Whispering gallery modes (WGM) microcavity have played an ubiquitous role due to their high quality factor Q and small effective mode volume $V_{eff}$. They are suitable for a broad range of applications and scientific research including cavity quantum electrodynamics (c-QED), sensing, parametric oscillation, frequency comb and so forth. The major nonlinear effect in silica is the Kerr nonlinearity that arises from the dependence of refractive index on the signal intensity. In this thesis, we focus on the theoretical analysis of Kerr and Raman nonlinear effects in a silica spherical microcavity. We derive several analytical models for various nonlinear effects, including self phase modulation (SPM), cross phase modulation (XPM) and stimulated Raman scattering (SRS).

The first part of this thesis develops a theoretical framework to describe the impact of Kerr nonlinearity, especially SPM on WGM. First a mathematical formulation to express $\chi^{(3)}$ in spherical co-ordinates is developed. We define the effective mode volume $V_{eff}$ for the the first time to analyze SPM effects by taking $\chi^{(3)}$ tensor in spherical co-ordinates and it is found that the effective mode volume is always smaller than the physical volume of the microsphere. Simulation results show that whispering gallery mode undergoes a negative frequency shift proportional to the injected energy due to SPM.

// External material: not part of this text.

First-principles data

We ran r2SCAN on an O atom (bonded to 1 Ga and 3 Zn; 3.46 Å from the defect) at an O vacancy holding one H (charge +1; as H on metal; the missing O was bonded to 2 In and 1 Zn; nearest metals Zn at 2.1 Å, In at 2.1 Å, In at 2.1 Å, Ga at 3.0 Å and Zn at 3.5 Å) in a-InGaZnO₄ obtained at a quenching rate of 3 K ps⁻¹ (remark: such values missed their lab check; a learned potential made the glass) and found that its quadrupole coupling C_Q of ¹⁷O is 3.66 MHz and its field-gradient asymmetry η is 0.19.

Later, we extended the analysis to describe the nonlinear interaction between two WGMs. An analytical model is developed to describe the XPM effect in microsphere. Expressions for effective mode volumes and effective nonlinear coefficients to describe XPM are derived analytically. It is found that, when the effective mode volume increases, effective nonlinear coefficient becomes smaller and hence, we achieve a lower frequency shift. An analytical expression for the coupling of whispering gallery mode is derived. The resonant frequency of a weak probe mode can be shifted by a strong pump mode due to XPM and the frequency shift of the probe is proportional to the pump energy. Also, An analytical expression for describing the Raman effect in a spherical microcavity is developed by including the delayed Raman response. The results show that the signal power is amplified due to the SRS effect.